■ Task details:
From the patent claims on a virtual memory system, list the parts that claim 1 says the virtual memory system comprises, giving only the name of each part.

■ Passage for review:
Start of Block
1. A system, comprising:
an antenna;
a transceiver to couple to said antenna;
a processor to couple to said transceiver; and
a virtual memory system to couple with said processor, said virtual memory system comprising:
a primary memory unit;
a secondary memory unit; and
a general memory access processor to couple to said primary memory unit and said secondary memory unit, said general memory access processor to control virtual memory management operations for said processor using said primary memory unit and said secondary memory unit in response to requests for information received from said processor.
2. The system of claim 1, further comprising a direct memory access controller to couple said primary memory unit with said secondary memory unit, said direct memory access controller to transfer information between said primary and secondary memory units in response to control signals from said general memory access processor.
3. The system of claim 1, further comprising a buffer to store information communicated between said memory units, and between said memory units and said general memory access processor.
End of Block
■ Data listing:
Start of Block
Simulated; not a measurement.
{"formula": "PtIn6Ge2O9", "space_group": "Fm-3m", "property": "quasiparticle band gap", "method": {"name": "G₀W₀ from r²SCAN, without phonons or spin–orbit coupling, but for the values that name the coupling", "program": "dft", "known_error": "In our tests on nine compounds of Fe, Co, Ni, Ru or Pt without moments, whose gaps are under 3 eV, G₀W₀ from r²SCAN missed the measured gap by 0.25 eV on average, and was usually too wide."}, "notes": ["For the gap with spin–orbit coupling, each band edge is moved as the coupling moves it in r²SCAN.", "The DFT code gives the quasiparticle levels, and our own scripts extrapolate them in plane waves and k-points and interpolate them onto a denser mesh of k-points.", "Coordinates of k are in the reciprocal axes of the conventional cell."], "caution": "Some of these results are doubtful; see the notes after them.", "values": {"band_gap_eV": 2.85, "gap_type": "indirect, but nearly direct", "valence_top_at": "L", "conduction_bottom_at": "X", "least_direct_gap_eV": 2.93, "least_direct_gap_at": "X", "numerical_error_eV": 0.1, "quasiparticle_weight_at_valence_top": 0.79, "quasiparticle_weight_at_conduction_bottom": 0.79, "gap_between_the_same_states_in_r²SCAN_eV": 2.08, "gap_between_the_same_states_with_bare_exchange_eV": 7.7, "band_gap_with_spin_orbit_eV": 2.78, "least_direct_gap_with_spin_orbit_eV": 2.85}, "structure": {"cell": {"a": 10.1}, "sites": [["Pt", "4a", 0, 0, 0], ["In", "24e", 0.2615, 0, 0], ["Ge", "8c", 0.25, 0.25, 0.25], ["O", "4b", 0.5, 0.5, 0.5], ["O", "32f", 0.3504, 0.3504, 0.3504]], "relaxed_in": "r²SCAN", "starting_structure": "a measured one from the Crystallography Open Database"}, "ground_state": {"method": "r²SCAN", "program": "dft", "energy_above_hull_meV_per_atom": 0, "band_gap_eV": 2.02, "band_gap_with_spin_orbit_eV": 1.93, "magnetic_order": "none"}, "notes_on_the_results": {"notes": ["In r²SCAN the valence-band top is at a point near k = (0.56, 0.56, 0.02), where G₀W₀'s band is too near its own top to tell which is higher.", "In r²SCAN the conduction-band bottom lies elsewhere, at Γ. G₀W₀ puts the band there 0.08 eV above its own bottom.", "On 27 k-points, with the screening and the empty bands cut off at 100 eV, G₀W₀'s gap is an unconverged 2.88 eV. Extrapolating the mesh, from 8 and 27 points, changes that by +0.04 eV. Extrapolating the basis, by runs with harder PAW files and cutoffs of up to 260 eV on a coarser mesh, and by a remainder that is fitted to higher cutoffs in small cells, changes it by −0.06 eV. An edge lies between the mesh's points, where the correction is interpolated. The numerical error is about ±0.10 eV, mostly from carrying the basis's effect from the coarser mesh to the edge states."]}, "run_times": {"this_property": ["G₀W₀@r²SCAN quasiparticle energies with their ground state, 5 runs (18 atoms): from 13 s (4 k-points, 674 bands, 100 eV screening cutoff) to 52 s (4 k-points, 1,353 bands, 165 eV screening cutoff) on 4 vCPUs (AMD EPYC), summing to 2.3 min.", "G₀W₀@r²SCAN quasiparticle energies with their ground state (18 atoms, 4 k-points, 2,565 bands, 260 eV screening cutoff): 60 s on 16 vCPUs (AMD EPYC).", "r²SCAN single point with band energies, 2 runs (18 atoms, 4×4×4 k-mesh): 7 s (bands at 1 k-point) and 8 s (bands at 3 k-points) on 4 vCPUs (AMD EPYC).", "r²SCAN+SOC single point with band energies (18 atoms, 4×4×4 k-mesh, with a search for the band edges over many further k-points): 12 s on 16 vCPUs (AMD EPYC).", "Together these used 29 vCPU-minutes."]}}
End of Block
Start of Block
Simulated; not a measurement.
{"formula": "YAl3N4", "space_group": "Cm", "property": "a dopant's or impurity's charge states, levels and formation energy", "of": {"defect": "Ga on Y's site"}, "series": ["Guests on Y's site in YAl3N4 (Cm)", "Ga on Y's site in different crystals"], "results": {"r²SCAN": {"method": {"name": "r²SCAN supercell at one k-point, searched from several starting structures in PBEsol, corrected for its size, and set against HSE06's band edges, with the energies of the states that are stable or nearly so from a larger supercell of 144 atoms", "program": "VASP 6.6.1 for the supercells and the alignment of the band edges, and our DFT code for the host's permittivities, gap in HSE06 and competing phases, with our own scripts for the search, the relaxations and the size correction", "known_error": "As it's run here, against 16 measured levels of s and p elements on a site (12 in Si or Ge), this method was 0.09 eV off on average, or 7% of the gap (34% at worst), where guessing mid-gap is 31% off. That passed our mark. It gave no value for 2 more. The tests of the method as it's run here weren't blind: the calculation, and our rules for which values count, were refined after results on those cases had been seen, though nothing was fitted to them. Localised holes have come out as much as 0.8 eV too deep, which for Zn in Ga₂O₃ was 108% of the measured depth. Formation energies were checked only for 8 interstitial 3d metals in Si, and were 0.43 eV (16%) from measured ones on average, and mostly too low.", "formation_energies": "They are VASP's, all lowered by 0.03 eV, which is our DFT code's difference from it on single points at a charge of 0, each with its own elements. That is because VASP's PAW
End of Block
■ Expected answer:
- primary memory unit
- secondary memory unit
- general memory access processor